The 22-year-old confessed after his victory against Rublev, however, that his mum's knowledge of the sport can be somewhat of an information overload for him at times.
He told reporters after the quarter-final victory that conflicting messages from his two parents can often be problematic.
"My mom, she knows a lot about tennis," Greece's Tsitsipas, who is also guided by Serena Williams' coach Patrick Mouratoglou, told reporters with a smile.
"Sometimes it can be a bit complicated when she wants to give her own opinion or advice direct to me, then have my dad tell me something else.
"We've sat down and we said, 'Guys, that's my coach. Whatever opinions or whatever thoughts you have, has to be filtered through Apostolos, my father'. It can get quite hectic.
"Obviously the presence of Patrick, we are a strong, united team. My mom is also a small part of it. She brings a lot to the team, a lot of energy, a lot of good vibes. She is lovely."
Greek star inspired by good friend Thiem
Tsitsipas was quick to dismiss suggestions he was part of the 'next gen' of tennis, insisting guys like him self and Dominic Thiem have firmly established themselves among the top echelon of players in the sport.
Tsitsipas, who used to skip school to watch the French Open on TV, has also long been marked out as a future prospect and made his second grand slam semi-final on Wednesday, after reaching the same stage at last year's Australian Open.
Austrian Thiem, with whom Tsitsipas is good friends, became the first player outside of tennis's 'Big Three' of Novak Djokovic, Rafa Nadal and Roger Federer to win a grand slam since 2016 when he claimed the US Open last month.

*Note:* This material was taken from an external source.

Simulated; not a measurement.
{"formula": "InTiTe2", "space_group": "R3m", "property": "orbital make-up of the electronic states", "method": {"name": "r²SCAN+rVV10, with Löwdin's projections of the states", "program": "our DFT code", "known_error": "In our tests on 61 crystals, our DFT code and VASP agreed within 0.05 eV on a centre and 1 point on a share nine times in ten, but another choice of orbitals often changes a share by 10 to 60% of itself, and typically moves a centre by 0.1 eV, or by 0.3 for an early metal's d and 0.7 for a metal's p."}, "notes": ["Our DFT code projects the states on free atoms' orbitals, made orthogonal by Löwdin's method, and our own script averages over energy, so counts and shares are approximate.", "A shell's centre is the mean energy of the middle 80% of its filled states, over all its element's atoms, and its marks are the means around their 10% and 90% points. Its count includes its share of the bonds, so a formally empty shell has one too.", "Energies are from the Fermi level, and states are counted down to −17 eV. A shell may have gaps between its marks, so its centre is a mean and needn't be a level. Weight in a distant band can pull a mark far out, and the centre too.", "Densities of states are of both spins, and are converged to about 5%, except beside narrow peaks and in dips. Those at the Fermi level are averaged over about 0.1 eV, so beside a steep edge they take in its tail.", "The rest of the states lies in shells that aren't named, such as most elements' outer s, or in no orbital, as between the atoms. Most metals' empty p shells aren't projected on, so their neighbours' counts and shares take in part of that weight.", "These states are calculated without spin–orbit coupling, which would split In 5p and Te 5p.", "The remaining notes are on the crystal's structure and ground state.", "r²SCAN+rVV10 can give a metal moments that are too large, or that the real one lacks, and can choose the wrong order."], "caution": "The crystal's structure or ground state is in some doubt; see the notes after the results.", "structure": {"cell": {"a": 3.936, "c": 24.614}, "sites": [["In", "3a", 0, 0, 0], ["Ti", "3a", 0, 0, 0.1652], ["Te", "3a", 0, 0, 0.5655], ["Te", "3a", 0, 0, 0.7636]], "relaxed_in": "r²SCAN+rVV10", "starting_structure": "a calculated one from the Alexandria database"}, "values": {"filled_shells": {"In 5s": {"electrons_per_atom": 1.8, "centre_eV": -4.27, "lower_mark_eV": -6.9, "upper_mark_eV": -1.6}, "In 5p": {"electrons_per_atom": 1.2, "centre_eV": null, "lower_mark_eV": null, "upper_mark_eV": -1.4}, "Ti 3d": {"electrons_per_atom": 2.8, "centre_eV": -2.07, "lower_mark_eV": -5.5, "upper_mark_eV": -0.3}, "Te 5s": {"electrons_per_atom": 1.7, "centre_eV": -11.75, "lower_mark_eV": -12.5, "upper_mark_eV": -9.4}, "Te 5p": {"electrons_per_atom": 4.5, "centre_eV": -3.34, "lower_mark_eV": -5.6, "upper_mark_eV": -1.6}}, "states_at_the_fermi_level_per_eV_per_atom": 0.16, "mean_states_per_eV_per_atom_in_ranges_from_the_fermi_level": {"−1.5 to 0 eV": 0.32, "−0.3 to 0 eV": 0.43, "0 to 0.3 eV": 0.68, "0 to 1.5 eV": 0.87}, "shares_at_the_fermi_level_percent": {"Ti 3d": 57, "Te 5p": 23, "In 5p": 13, "In 5s": 3, "Te 5s": 1, "the rest": 2}, "states_at_the_fermi_level_per_eV_per_atom_of_its_element": {"In 5s": 0.022, "In 5p": 0.086, "Ti 3d": 0.36, "Te 5s": 0.003, "Te 5p": 0.075}}, "ground_state": {"method": "r²SCAN+rVV10", "program": "our DFT code", "energy_above_hull_meV_per_atom": 77, "magnetic_order": "antiferromagnetic", "kind_of_order_is_decided_in_this_method": false}, "notes_on_the_results": {"notes": ["Part of In 5p lies far down, among the s bands, which pull its lower mark down to −12.0 eV, and can pull its centre too, which comes out at −5.24 eV, so neither is given as a value.", "Within 1.5 eV of the Fermi level the density of states, per eV and atom and averaged over about 0.1 eV, is highest (1.29) at the upper end of that range. Within 1.5 eV of the Fermi level it is lowest (0.15) at −0.05 eV.", "The remaining notes are on the crystal's structure and ground state.", "The magnetic order is undecided, since the lowest states are too close to rank with confidence.", "The Ti ions lie on a symmetry axis and, by a rough count from the net moment, may have their d level partly filled, and no run started from a Jahn–Teller distortion that alternates from ion to ion. So r²SCAN+rVV10 could have missed a gap that needs such a distortion, or an order of the orbitals or charges.", "Spin–orbit coupling takes the ground state's density of states at the Fermi level from 0.16 to 0.22 per eV per atom."]}, "run_times": {"this_property": ["Our DFT code, r²SCAN+rVV10 single point with density of states (8 atoms, 10×10×10 k-mesh, 19×19×19 k-mesh for the density of states, spin-polarised): 4.5 min on 16 vCPUs (Intel Xeon)."]}}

The Greek star admits that seeing Thiem finally take that significant next step in his career is a driving factor for his own game.

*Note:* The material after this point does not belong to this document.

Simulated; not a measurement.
{"formula": "CsSbF6", "space_group": "R-3", "property": "point defect", "of": {"defect": "interstitial Sb"}, "method": {"name": "r²SCAN supercell at one k-point, searched from several starting structures in PBEsol, corrected for its size, and set against HSE06's band edges", "program": "VASP 6.6.1, with our DFT code for the band edges and the permittivity, and pydefect 0.10.1 for the correction"}, "notes": ["Charges from +3 to +1 were calculated, in a supercell of 48 atoms whose images lie 9.5 Å apart. There, at one mean-value k-point, away from Γ, VASP relaxed ten defect structures with PBEsol, and then, with r²SCAN, the best at each charge that the defect held. A relaxation stops, often at its first step in the second functional, once it is predicted to gain under 4 meV more in the first or 8 meV in the second, and that gain is counted. One that runs out of steps may have up to 50 meV left. The size correction (after Kumagai and Oba) uses a static permittivity of 4.6 to 4.8 by axis.", "Only its likeliest places were calculated, so a lower one may have been missed.", "The remaining notes are on the crystal's structure and ground state.", "The gap of a halide in r²SCAN is typically 25 to 35% too narrow, by our tests."], "caution": "Some of these results are doubtful; see the notes after them.", "values": {"stable_charges": null, "transition_levels": null, "formation_energy_with_fermi_level_at_valence_band_top_eV": null, "formation_energy_with_fermi_level_in_mid_gap_eV": null}, "structure": {"cell": {"a": 7.867, "c": 8.088}, "sites": [["Cs", "3a", 0, 0, 0], ["Sb", "3b", 0, 0, 0.5], ["F", "18f", 0.051, 0.2156, 0.6376]], "relaxed_in": "r²SCAN", "starting_structure": "a measured one from the Crystallography Open Database"}, "ground_state": {"method": "r²SCAN", "program": "our DFT code", "energy_above_hull_meV_per_atom": 0, "magnetic_order": "none"}, "notes_on_the_results": {"notes": ["The band edges are HSE06's, by our DFT code, 7.9 eV apart. Aligned by the mean electrostatic potential, HSE06's valence-band top lies 1.15 eV below r²SCAN's, and its conduction-band bottom 0.44 eV above r²SCAN's, whose gap is 6.27 eV with the supercell's settings. These values leave out spin–orbit coupling, which hardly changes the ground state's gap. Unless it is said below, a deep level stays put while those edges move, so its depth changes by that edge's shift.", "The defect's levels aren't settled, since at a charge of +3 and +1 the whole cell rearranged.", "These further numbers aren't settled. States at a charge of +3 and +1 aren't counted, since the whole cell rearranged. If they are counted, then by r²SCAN's own states, at +3 and +1, (+3/+1) lies 3.14 eV above the valence-band top. The formation energy in mid-gap is then 1.01 eV, under the conditions of growth that favour the defect most."], "on_the_method": {"known_error": "This sort of defect wasn't checked systematically, but donors' levels deeper than 0.1 eV were 0.4 eV from measured ones on average, and anion vacancies' 0.6 eV; formation energies were 0.5 eV off for Schottky and Frenkel pairs, nearly all in halides, and a like calculation of neutral oxygen vacancies was 0.8 eV off."}}, "run_times": {"this_property": ["Our DFT code, r²SCAN single point (8 atoms, 81 k-points): 8 s on 4 vCPUs (Intel Xeon).", "Our DFT code, HSE06 single point with band energies (8 atoms, 54 k-points, bands at 1 k-point): 19 s on 16 vCPUs (AMD EPYC).", "Our DFT code, r²SCAN single point with band energies (8 atoms, 128 k-points, bands at 4 k-points): 13 s on 4 vCPUs (Intel Xeon).", "Our DFT code, r²SCAN DFPT Γ-point phonons, permittivity and Born charges with their ground state (8 atoms, 81 k-points, further k-points of its own for the field's response): 20 s on 16 vCPUs (AMD EPYC).", "pydefect, finite-size charge corrections, 13 runs: 2 s each on 4 vCPUs (Intel Xeon), summing to 26 s.", "Its runs, timed or not, include those on the perfect crystal, and any on an element, but not those behind its hull of competing phases."]}}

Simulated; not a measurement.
{"formula": "C8H18ClLiN2O4", "space_group": "Fdd2", "property": "relaxed structure and formation energy", "method": {"name": "r²SCAN+rVV10", "program": "dft", "known_error": "On molecular and organic crystals with hydrogen in our tests, none with a Hubbard U, it put 14 formation energies 0.1 eV per atom below their measured enthalpies, and made volumes 5% too small, on average. Its competing phases and elements may have used one too. Put on one zero, their energies agreed within 0.13 meV per atom in nine of ten, but about one magnetic run in fifty ended in another state."}, "notes": ["The hull is built from a list of measured and predicted phases of these elements, in the same method. Most of those were relaxed by a learned potential and then loosely by DFT, which in a few left the potential's cell as it was.", "The formation energy leaves out zero-point energy, which matters with so much hydrogen, and in our tests those of compounds rich in N–H bonds lay 0.06 to 0.19 eV per atom below their measured enthalpies.", "An organic compound can lie far above the hull and still keep, since its bonds change only over high barriers.", "The groups are judged by their atoms' distances, and leave out bonds to metals.", "A label such as C1 counts that element's sites, in the structure's order.", "Our list of phases has no other structure of this formula, so none was compared.", "The gap in r²SCAN+rVV10 is typically 20 to 30% too narrow, by our tests."], "structure": {"cell": {"a": 14.112, "b": 14.493, "c": 12.154}, "sites": [["Li", "8a", 0, 0, 0.0014], ["C", "16b", 0.0198, 0.1938, 0.3844], ["C", "16b", 0.079, 0.2506, 0.0362], ["C", "16b", 0.0931, 0.2317, 0.562], ["C", "16b", 0.1022, 0.1651, 0.1028], ["O", "16b", 0.0542, 0.0936, 0.0908], ["O", "16b", 0.0763, 0.4225, 0.4144], ["N", "16b", 0.0158, 0.2542, 0.4832], ["H", "16b", 0.008, 0.1229, 0.4112], ["H", "16b", 0.0358, 0.2842, 0.8279], ["H", "16b", 0.0297, 0.3224, 0.4576], ["H", "16b", 0.0892, 0.2014, 0.3468], ["H", "16b", 0.0838, 0.1605, 0.5886], ["H", "16b", 0.0823, 0.3134, 0.0856], ["H", "16b", 0.0888, 0.2788, 0.6315], ["H", "16b", 0.0897, 0.4912, 0.7695], ["H", "16b", 0.117, 0.0055, 0.7214], ["Cl", "8a", 0, 0, 0.5668]], "relaxed_in": "r²SCAN+rVV10", "before_relaxation": {"source": "a measured one from the Crystallography Open Database", "space_group": "Fdd2", "cell": {"a": 14.043, "b": 14.653, "c": 12.482}, "sites": [["Li", "8a", 0, 0, 0], ["C", "16b", 0.0161, 0.1954, 0.3873], ["C", "16b", 0.082, 0.2492, 0.0362], ["C", "16b", 0.0914, 0.2321, 0.5606], ["C", "16b", 0.1038, 0.164, 0.1015], ["O", "16b", 0.0572, 0.0933, 0.0854], ["O", "16b", 0.0779, 0.4219, 0.4161], ["N", "16b", 0.0133, 0.2551, 0.4841], ["H", "16b", 0.0043, 0.132, 0.4084], ["H", "16b", 0.033, 0.2849, 0.8365], ["H", "16b", 0.0338, 0.317, 0.4692], ["H", "16b", 0.0789, 0.1999, 0.3534], ["H", "16b", 0.0852, 0.1682, 0.583], ["H", "16b", 0.0845, 0.3032, 0.0837], ["H", "16b", 0.0871, 0.2718, 0.6235], ["H", "16b", 0.0969, 0.4909, 0.7755], ["H", "16b", 0.1186, 0.0067, 0.7304], ["Cl", "8a", 0, 0, 0.5649]]}}, "values": {"formation_energy_eV_per_atom": -0.519, "energy_above_hull_meV_per_atom": 123, "cohesive_energy_eV_per_atom": 4.27, "band_gap_eV": 5.13, "gap_is_direct": true, "least_direct_gap_eV": 5.13, "density_g_per_cm3": 1.33, "volume_Å3_per_atom": 9.14, "magnetic_order": "none", "covalent_groups_of_non_metals_per_formula_unit": {"C4H9NO2": 2}, "dimensions_of_bonding": 3, "is_polar": true, "nearest_neighbours_Å": {"N–H": 1.05, "C–H": 1.09, "C–O": 1.25, "Li–O": 1.88, "H–Cl": 2.5}, "neighbours": {"Li": "4 O (2 at 1.88 and 2 at 1.90 Å) [LiO₄ tetrahedron, angles 97 to 121°]", "C1 and C3": "3 H at 1.09 Å and 1 N at 1.49 Å", "C2": "2 H at 1.09 and 1.10 Å (108° apart), 1 N at 1.49 Å and 1 C at 1.52 Å (N–C–C 113°)", "C4": "2 O at 1.25 and 1.26 Å (125° apart) and 1 C at 1.52 Å", "O1 and O2": "1 C at 1.25 to 1.26 Å and 1 Li at 1.88 to 1.90 Å", "N": "1 H at 1.05 Å and 3 C at 1.49 Å", "H1, H2, H4, H5, H6, H7, H8 and H9": "1 C at 1.09 to 1.10 Å", "H3": "1 N at 1.05 Å, facing 1 O at 1.68 Å (N–H···O 167°)", "Cl": "2 H at 2.50 Å (83° apart)"}, "lowest_mixture_of_other_formulas": [{"formula": "CH4", "space_group": "I-43m", "share_of_atoms": 0.221, "formation_energy_eV_per_atom": -0.258, "structure_is_from": "the Materials Project"}, {"formula": "NH3·H2O", "space_group": "Pbca", "share_of_atoms": 0.206, "formation_energy_eV_per_atom": -0.675}, {"formula": "NH4Cl", "space_group": "P-43m", "share_of_atoms": 0.176, "formation_energy_eV_per_atom": -0.706, "structure_is_from": "the Materials Project"}, {"formula": "C", "share_of_atoms": 0.176}, {"formula": "H2O", "space_group": "R-3", "share_of_atoms": 0.132, "formation_energy_eV_per_atom": -1.067, "structure_is_from": "the Materials Project"}, {"formula": "Li2CO3", "space_group": "C2/c", "share_of_atoms": 0.088, "formation_energy_eV_per_atom": -2.05, "structure_is_from": "the Materials Project"}], "energy_above_that_mixture_meV_per_atom": 123}, "measured": ["Measured at 100 K: a = 14.043 Å, b = 14.653 Å and c = 12.482 Å (Journal of the American Chemical Society, 2011; COD 4106287). The relaxed volume is 3.2% smaller. In the measured cell, the relaxed fractional coordinates put every atom but H within 0.08 Å of its measured place, and every H within 0.18 Å. A measured place of H is often rough, above all where it was found with X-rays, which hardly see H and put it too near the atom that it is bonded to."], "notes_on_the_results": {"notes": ["DFT reaches this structure both by itself and after a learned potential has taken the relaxation's first steps. No distortion of lower symmetry was looked for, except any that an order of spins or orbitals brings, so the crystal may be unstable against one.", "The formation energy is relative to bcc Li, graphite, O₂ molecules, N₂ molecules, H₂ molecules and Cl₂ molecules.", "No moments survive from a start with parallel spins.", "The band gap is direct, at Γ. The valence bands are as high at a point near k = (0, 0.4, 0), to within 0.01 eV. Here k is in the reciprocal axes of the conventional cell."]}, "run_times": {"relaxation_and_ground_state": ["The learned potential PET-MAD, first guess at the structure, which DFT may not use (68 atoms): 22 s on 4 vCPUs (Intel Xeon).", "r²SCAN+rVV10 single point, 2 runs (68 atoms, 16 k-points, spin-polarised): 16 to 19 s each on 16 vCPUs (AMD EPYC).", "r²SCAN+rVV10 relaxation, 4 runs (68 atoms): from 22 s (16 k-points, 7 steps) to 39 s (16 k-points, 11 steps) on 16 vCPUs (AMD EPYC), summing to 1.8 min.", "r²SCAN+rVV10 single point with band energies, 2 runs (68 atoms, 16 k-points): 18 s (bands at 12 k-points) and 32 s (bands at 49 k-points) on 16 vCPUs (AMD EPYC).", "Together these used 53 vCPU-minutes."]}}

"Dominic inspires me a lot. What Dominic has achieved is amazing," Tsitsipas said.
"Being able to have back-to-back finals here at the French is truly inspiring. Dominic is someone that makes me understand the game and makes me want to push even further to reach what he has reached.
"He's a nice guy off the court. Big workaholic on the court. He's very balanced and a very passionate person in every aspect. I think I can learn a lot from him and add it to my game. From the young guys, he's someone that I really look up to."
Tsitsipas feels he is on the right track to achieve his dream of grand slam success.
"I'm expecting since a young age to potentially triumph at these grand slams. I'm happy that I'm able to be in a position where I am today. Yeah, it's very, very satisfying," he said.
"I think I can learn from the previous one. I'm chasing something spectacular."